* _Extracted text_:
______

BAD SLAM

Overview

BAD SLAM is a real-time approach for Simultaneous Localization and Mapping (SLAM) for RGB-D cameras. Supported platforms are Linux and Windows. The software requires an NVidia graphics card with CUDA compute capability 5.3 or later (however, it would be easy to lower this requirement).

This repository contains the BAD SLAM application and the library it is based on, libvis. The library is work-in-progress and it is not recommended to use it for other projects at this point.

The application and library code is licensed under the BSD license, but please also notice the licenses of the included or externally used third-party components.

If you use the provided code for research, please cite the paper describing the approach:

Thomas Schöps, Torsten Sattler, Marc Pollefeys, "BAD SLAM: Bundle Adjusted Direct RGB-D SLAM", CVPR 2019.

______

According to the BAD SLAM overview, which operating systems are supported?

* _Data supplied_:
______

Relaxed structures from a DFT study of O on N's site at the I1 stacking fault on (0001) in AlN (P63mc)

They can include metastable forms and reference structures, such as a clean host or a free molecule. Learned potentials proposed many of the starting structures, and made any amorphous part.

A guest at one site (Al132N131O, charge +1), relaxed in r2SCAN:
264
Lattice="9.3213 -5.3817 0 0 10.7633 0 -1.5536 0.8969 27.4203" pbc="T T T"
N 4.66 -2.69 1.888
N 7.768 -2.691 1.889
N 0.001 0.001 1.892
N 3.106 0.001 1.892
N 6.214 0.001 1.888
N 1.554 2.69 1.892
N 4.661 2.691 1.889
N 7.768 2.691 1.888
N 0 5.381 1.888
N 3.107 5.381 1.888
N 6.215 5.382 1.888
N 1.554 8.073 1.889
Al 7.767 -4.484 2.469
Al 3.107 -1.794 2.469
Al 6.214 -1.793 2.468
Al 1.554 0.897 2.472
Al 4.661 0.897 2.469
Al 7.768 0.897 2.468
Al -0.001 3.589 2.469
Al 3.108 3.589 2.469
Al 6.215 3.588 2.468
Al 1.554 6.278 2.468
Al 4.661 6.279 2.468
Al 0 8.969 2.469
N 7.768 -4.485 4.377
N 3.107 -1.793 4.377
N 6.214 -1.793 4.373
N 1.554 0.897 4.389
N 4.66 0.897 4.377
N 7.768 0.897 4.373
N 0.001 3.588 4.377
N 3.107 3.588 4.377
N 6.215 3.588 4.373
N 1.554 6.279 4.373
N 4.661 6.279 4.373
N 0 8.97 4.377
Al 3.112 -0.003 4.949
Al 1.554 2.697 4.949
Al -0.005 10.761 4.949
Al 4.662 -2.692 4.953
Al 7.766 -2.689 4.953
Al 6.216 0 4.953
Al 4.663 2.692 4.953
Al 7.766 2.69 4.953
Al 0 5.384 4.953
Al 3.107 5.384 4.953
Al 6.212 5.381 4.953
Al 1.554 8.07 4.953
N 4.659 -2.69 6.859
N 7.766 -2.69 6.858
N 0.003 0.002 6.875
N 3.104 0.002 6.875
N 6.213 0.001 6.859
N 1.554 2.687 6.875
N 4.662 2.692 6.858
N 7.769 2.692 6.859
N 0 5.38 6.859
N 3.107 5.38 6.859
N 6.215 5.383 6.859
N 1.554 8.071 6.858
Al 7.76 -4.479 7.438
Al 6.212 -1.792 7.442
Al 1.554 0.897 7.359
Al 4.668 0.903 7.438
Al 7.768 0.897 7.441
Al -0.009 3.592 7.438
Al 3.116 3.592 7.438
Al 6.217 3.589 7.442
Al 1.554 6.276 7.442
Al 4.661 6.279 7.441
Al 0.001 8.96 7.438
Al 3.106 8.96 7.438
N 7.782 -4.479 9.342
N 3.095 -1.784 9.342
N 6.21 -1.791 9.344
O 1.554 0.897 9.333
N 4.646 0.903 9.342
N 7.768 0.897 9.343
N 0.002 3.573 9.342
N 3.105 3.573 9.342
N 6.218 3.59 9.344
N 1.553 6.275 9.344
N 4.661 6.279 9.343
N 0.012 8.98 9.342
Al 7.759 -2.685 9.945
Al 6.217 0.001 9.94
Al 4.67 2.696 9.945
Al 7.767 2.689 9.94
Al -0.002 5.384 9.94
Al 3.109 5.384 9.94
Al 6.211 5.383 9.94
Al 1.553 8.062 9.945
Al 4.661 8.07 9.94
Al 3.158 -0.029 9.955
Al 1.553 2.751 9.955
Al -0.052 10.734 9.955
N 4.656 -2.688 11.833
N 7.766 -2.689 11.835
N 0.013 0.008 11.821
N 3.094 0.008 11.821
N 6.21 0.003 11.833
N 1.553 2.676 11.821
N 4.663 2.692 11.835
N 7.772 2.694 11.833
N 0 5.377 11.833
N 3.107 5.377 11.833
N 6.219 5.384 11.833
N 1.554 8.07 11.835
Al 7.765 -4.479 12.44
Al 6.211 -1.792 12.439
Al 4.663 0.902 12.44
Al 7.768 0.897 12.437
Al -0.006 3.588 12.44
Al 3.113 3.588 12.44
Al 6.218 3.59 12.439
Al 1.554 6.275 12.439
Al 4.661 6.279 12.437
Al 0.003 8.965 12.44
Al 3.104 8.965 12.44
Al 1.553 0.897 12.459
N 7.771 -4.485 14.339
N 3.107 -1.791 14.339
N 6.214 -1.794 14.341
N 1.554 0.897 14.346
N 4.658 0.896 14.339
N 7.768 0.897 14.339
N 0.002 3.586 14.339
N 3.105 3.586 14.339
N 6.214 3.588 14.341
N 1.554 6.279 14.341
N 4.661 6.279 14.339
N 0.001 8.973 14.339
Al 6.214 -3.588 14.955
Al 4.662 -0.897 14.957
Al 7.768 -0.896 14.955
Al -0.002 1.795 14.961
Al 3.109 1.795 14.961
Al 6.214 1.794 14.955
Al 1.554 4.486 14.957
Al 4.66 4.485 14.955
Al 7.767 4.484 14.957
Al 0 7.176 14.955
Al 3.107 7.176 14.955
Al 1.554 9.865 14.961
N 6.215 -3.588 16.847
N 1.554 -0.897 16.85
N 4.661 -0.897 16.848
N 7.769 -0.897 16.847
N 0 1.794 16.85
N 3.107 1.794 16.85
N 6.214 1.794 16.847
N 1.554 4.485 16.848
N 4.66 4.485 16.847
N 7.768 4.485 16.848
N 0 7.177 16.847
N 3.107 7.177 16.847
Al 7.767 -4.485 17.45
Al 6.215 -1.794 17.448
Al 7.768 0.897 17.448
Al 0 3.589 17.45
Al 6.214 3.588 17.448
Al 1.554 6.28 17.448
Al 4.661 6.279 17.448
Al -0.001 8.97 17.45
Al 3.108 -1.794 17.45
Al 1.554 0.897 17.451
Al 4.661 0.897 17.45
Al 3.107 3.589 17.45
N 7.768 -4.484 19.343
N 3.107 -1.794 19.344
N 6.214 -1.794 19.342
N 1.554 0.897 19.344
N 4.661 0.897 19.344
N 7.768 0.897 19.342
N 0 3.588 19.343
N 3.107 3.588 19.344
N 6.214 3.588 19.342
N 1.554 6.279 19.342
N 4.661 6.279 19.342
N 0 8.97 19.344
Al 6.214 -3.587 19.94
Al 1.554 -0.897 19.941
Al 4.661 -0.897 19.941
Al 7.768 -0.896 19.94
Al 0 1.794 19.941
Al 3.107 1.794 19.941
Al 6.214 1.794 19.94
Al 1.554 4.485 19.941
Al 4.661 4.485 19.94
Al 7.767 4.485 19.941
Al 0 7.176 19.94
Al 3.107 7.176 19.94
N 6.214 -3.587 21.837
N 1.554 -0.897 21.837
N 4.661 -0.897 21.837
N 7.768 -0.897 21.837
N 0 1.794 21.837
N 3.107 1.794 21.837
N 6.214 1.794 21.837
N 1.554 4.485 21.837
N 4.661 4.485 21.837
N 7.768 4.485 21.837
N 0 7.176 21.837
N 3.107 7.176 21.837
Al 7.768 -4.484 22.43
Al 3.107 -1.794 22.43
Al 6.214 -1.794 22.43
Al 1.554 0.897 22.43
Al 4.661 0.897 22.43
Al 7.768 0.897 22.43
Al 0 3.588 22.43
Al 3.107 3.588 22.43
Al 6.214 3.588 22.43
Al 1.554 6.279 22.43
Al 4.661 6.279 22.43
Al 0 8.97 22.43
N 7.768 -4.484 24.33
N 3.107 -1.793 24.329
N 6.214 -1.794 24.33
N 1.553 0.897 24.33
N 4.661 0.897 24.329
N 7.768 0.897 24.329
N 0 3.588 24.329
N 3.107 3.588 24.33
N 6.214 3.588 24.329
N 1.554 6.279 24.329
N 4.661 6.279 24.329
N 0 8.97 24.329
Al 6.214 -3.588 24.918
Al 1.553 -0.896 24.918
Al 4.661 -0.897 24.918
Al 7.768 -0.897 24.918
Al 0 1.794 24.919
Al 3.107 1.794 24.918
Al 6.214 1.794 24.918
Al 1.553 4.485 24.918
Al 4.661 4.485 24.918
Al 7.768 4.485 24.918
Al 0 7.176 24.918
Al 3.107 7.176 24.918
N 6.215 -3.588 26.82
N 1.553 -0.896 26.82
N 4.661 -0.897 26.82
N 7.768 -0.897 26.82
N 0 1.794 26.821
N 3.107 1.794 26.82
N 6.214 1.794 26.819
N 1.553 4.485 26.82
N 4.661 4.485 26.82
N 7.768 4.486 26.82
N 0 7.176 26.82
N 3.107 7.176 26.819
Al 3.107 -1.794 27.404
Al 6.214 -1.794 27.404
Al -1.553 0.897 27.406
Al 1.553 0.897 27.406
Al 4.661 0.897 27.404
Al 0 3.588 27.406
Al 3.107 3.588 27.404
Al 6.214 3.588 27.404
Al -1.554 6.279 27.404
Al 1.554 6.279 27.404
Al 4.661 6.279 27.404
Al 0 8.97 27.404

A guest at one site (Al132N131O, charge +1), relaxed in r2SCAN:
264
Lattice="9.3213 -5.3817 0 0 10.7633 0 -1.5536 0.8969 27.4203" pbc="T T T"
N 4.661 -2.691 1.87
N 7.782 -2.696 1.869
N 0.003 0.015 1.869
N 3.105 0.015 1.869
N 6.218 -0.002 1.871
O 1.554 2.691 1.859
N 4.647 2.686 1.869
N 7.768 2.691 1.87
N 0.012 5.372 1.869
N 3.095 5.372 1.869
N 6.211 5.38 1.871
N 1.554 8.077 1.871
Al 3.109 -1.796 2.467
Al 6.212 -1.795 2.467
Al 1.554 0.838 2.481
Al 4.67 0.892 2.472
Al 7.767 0.9 2.467
Al -0.051 3.618 2.481
Al 3.159 3.618 2.481
Al 6.217 3.587 2.467
Al 1.554 6.289 2.472
Al 4.661 6.281 2.467
Al 7.759 6.273 2.472
Al -0.002 8.968 2.467
N 1.554 0.912 4.346
N 0.013 3.58 4.346
N 3.094 3.58 4.346
N 3.107 -1.789 4.359
N 6.219 -1.796 4.359
N 4.662 0.896 4.362
N 7.772 0.894 4.359
N 6.21 3.586 4.359
N 1.554 6.281 4.362
N 4.657 6.276 4.359
N 7.766 6.278 4.362
N 0 8.975 4.359
Al 4.661 -2.691 4.963
Al 7.766 -2.696 4.967
Al 3.113 0.001 4.967
Al 6.217 -0.002 4.965
Al 1.554 2.691 4.985
Al 4.663 2.686 4.967
Al 7.768 2.691 4.963
Al 0.003 5.386 4.967
Al 3.104 5.386 4.967
Al 6.211 5.38 4.965
Al 1.554 8.076 4.965
Al -0.005 10.764 4.967
N 4.661 -2.691 6.854
N 7.771 -2.689 6.854
N 0.003 0.002 6.854
N 3.104 0.002 6.854
N 6.214 0 6.856
N 1.554 2.691 6.862
N 4.657 2.692 6.854
N 7.768 2.691 6.854
N 0.001 5.378 6.854
N 3.107 5.378 6.854
N 6.215 5.382 6.856
N 1.554 8.072 6.856
Al 7.768 -4.485 7.46
Al 3.107 -1.794 7.459
Al 6.214 -1.794 7.459
Al 1.554 0.895 7.468
Al 4.661 0.897 7.46
Al 7.768 0.897 7.459
Al -0.001 3.589 7.468
Al 3.109 3.589 7.468
Al 6.214 3.588 7.459
Al 1.554 6.278 7.46
Al 4.661 6.279 7.459
Al 0 8.969 7.459
N 7.768 -4.485 9.351
N 3.107 -1.793 9.351
N 6.215 -1.794 9.351
N 1.554 0.897 9.356
N 4.66 0.897 9.351
N 7.768 0.897 9.351
N 0 3.588 9.356
N 3.107 3.588 9.356
N 6.214 3.587 9.351
N 1.554 6.278 9.351
N 4.66 6.278 9.351
N 0 8.97 9.351
Al 4.661 -2.691 9.953
Al 7.767 -2.691 9.955
Al -0.001 0 9.955
Al 3.108 0 9.955
Al 6.215 0 9.953
Al 1.554 2.691 9.958
Al 4.661 2.69 9.955
Al 7.768 2.691 9.953
Al 0 5.383 9.955
Al 3.107 5.383 9.955
Al 6.214 5.382 9.953
Al 1.554 8.073 9.953
N 4.661 -2.691 11.847
N 7.768 -2.691 11.849
N 0 0 11.849
N 3.107 0 11.849
N 6.214 0 11.847
N 4.661 2.691 11.849
N 7.768 2.691 11.847
N 0 5.382 11.849
N 3.107 5.382 11.849
N 6.214 5.382 11.847
N 1.554 8.073 11.847
N 1.554 2.691 11.85
Al 7.768 -4.485 12.446
Al 3.107 -1.794 12.446
Al 6.214 -1.794 12.446
Al 1.554 0.897 12.447
Al 4.661 0.897 12.446
Al 7.768 0.897 12.446
Al 0 3.588 12.446
Al 3.107 3.588 12.447
Al 6.215 3.588 12.446
Al 1.554 6.279 12.446
Al 4.661 6.279 12.446
Al 0 8.969 12.446
N 7.768 -4.485 14.355
N 3.107 -1.794 14.354
N 6.214 -1.794 14.354
N 1.554 0.897 14.355
N 4.661 0.897 14.355
N 7.768 0.897 14.354
N 0 3.588 14.355
N 3.107 3.588 14.355
N 6.214 3.588 14.354
N 1.554 6.279 14.355
N 4.661 6.279 14.354
N 0 8.969 14.354
Al 6.214 -3.588 14.959
Al 1.554 -0.897 14.959
Al 4.661 -0.897 14.959
Al 7.768 -0.897 14.96
Al 0 1.794 14.96
Al 3.107 1.794 14.96
Al 6.214 1.794 14.959
Al 1.554 4.485 14.96
Al 4.661 4.485 14.96
Al 7.768 4.485 14.959
Al 0 7.175 14.959
Al 3.107 7.175 14.959
N 6.214 -3.587 16.858
N 1.554 -0.897 16.858
N 4.661 -0.897 16.858
N 7.768 -0.897 16.858
N 0 1.794 16.858
N 3.107 1.794 16.858
N 6.214 1.794 16.858
N 1.553 4.485 16.858
N 4.661 4.485 16.858
N 7.768 4.485 16.858
N 0 7.176 16.858
N 3.107 7.176 16.858
Al 7.768 -4.484 17.447
Al 3.107 -1.794 17.446
Al 6.215 -1.794 17.447
Al 1.554 0.897 17.446
Al 4.661 0.897 17.446
Al 7.768 0.897 17.447
Al 0 3.588 17.447
Al 3.107 3.588 17.446
Al 6.214 3.588 17.446
Al 1.554 6.279 17.446
Al 4.661 6.279 17.446
Al 0 8.969 17.446
N 7.768 -4.484 19.348
N 3.107 -1.794 19.348
N 6.215 -1.794 19.349
N 1.553 0.897 19.348
N 4.661 0.897 19.348
N 7.768 0.896 19.349
N 0 3.588 19.349
N 3.107 3.588 19.348
N 6.214 3.588 19.348
N 1.553 6.278 19.348
N 4.661 6.279 19.348
N 0 8.969 19.348
Al 6.214 -3.588 19.933
Al 1.554 -0.897 19.932
Al 4.661 -0.897 19.932
Al 7.768 -0.897 19.934
Al 0 1.794 19.934
Al 3.107 1.794 19.932
Al 6.214 1.794 19.932
Al 1.553 4.485 19.934
Al 4.661 4.485 19.932
Al 7.768 4.485 19.932
Al 0 7.176 19.933
Al 3.107 7.176 19.932
N 6.214 -3.588 21.837
N 1.554 -0.896 21.836
N 4.661 -0.897 21.836
N 7.769 -0.897 21.84
N 0 1.795 21.84
N 3.107 1.794 21.837
N 6.215 1.794 21.836
N 1.553 4.484 21.84
N 4.66 4.485 21.836
N 7.768 4.485 21.836
N 0 7.176 21.837
N 3.107 7.176 21.836
Al 7.767 -4.485 22.417
Al 3.107 -1.794 22.416
Al 6.213 -1.794 22.417
Al 1.554 0.897 22.417
Al 4.661 0.897 22.416
Al 7.768 0.898 22.417
Al 0 3.588 22.42
Al 3.108 3.588 22.417
Al 6.214 3.588 22.416
Al 1.554 6.28 22.417
Al 4.66 6.278 22.416
Al 0 8.97 22.416
N 7.768 -4.485 24.325
N 3.107 -1.794 24.321
N 6.214 -1.793 24.325
N 1.553 0.897 24.325
N 4.661 0.897 24.321
N 7.768 0.897 24.325
N 0 3.588 24.336
N 3.107 3.588 24.325
N 6.214 3.588 24.321
N 1.554 6.278 24.325
N 4.66 6.279 24.321
N 0 8.97 24.321
Al 4.659 -0.896 24.901
Al 7.763 -0.894 24.897
Al 0 1.788 24.897
Al 3.109 1.793 24.9
Al 6.213 1.795 24.901
Al 1.559 4.488 24.897
Al 4.663 4.486 24.901
Al 7.767 4.483 24.901
Al 0 7.178 24.9
Al 3.109 7.177 24.901
Al 6.212 7.174 24.9
Al 1.554 9.865 24.901
N 1.553 -0.895 26.807
N 4.662 -0.897 26.807
N 7.771 -0.898 26.823
N 0 1.798 26.823
N 3.108 1.793 26.806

______

* _Task output_:
Linux and Windows.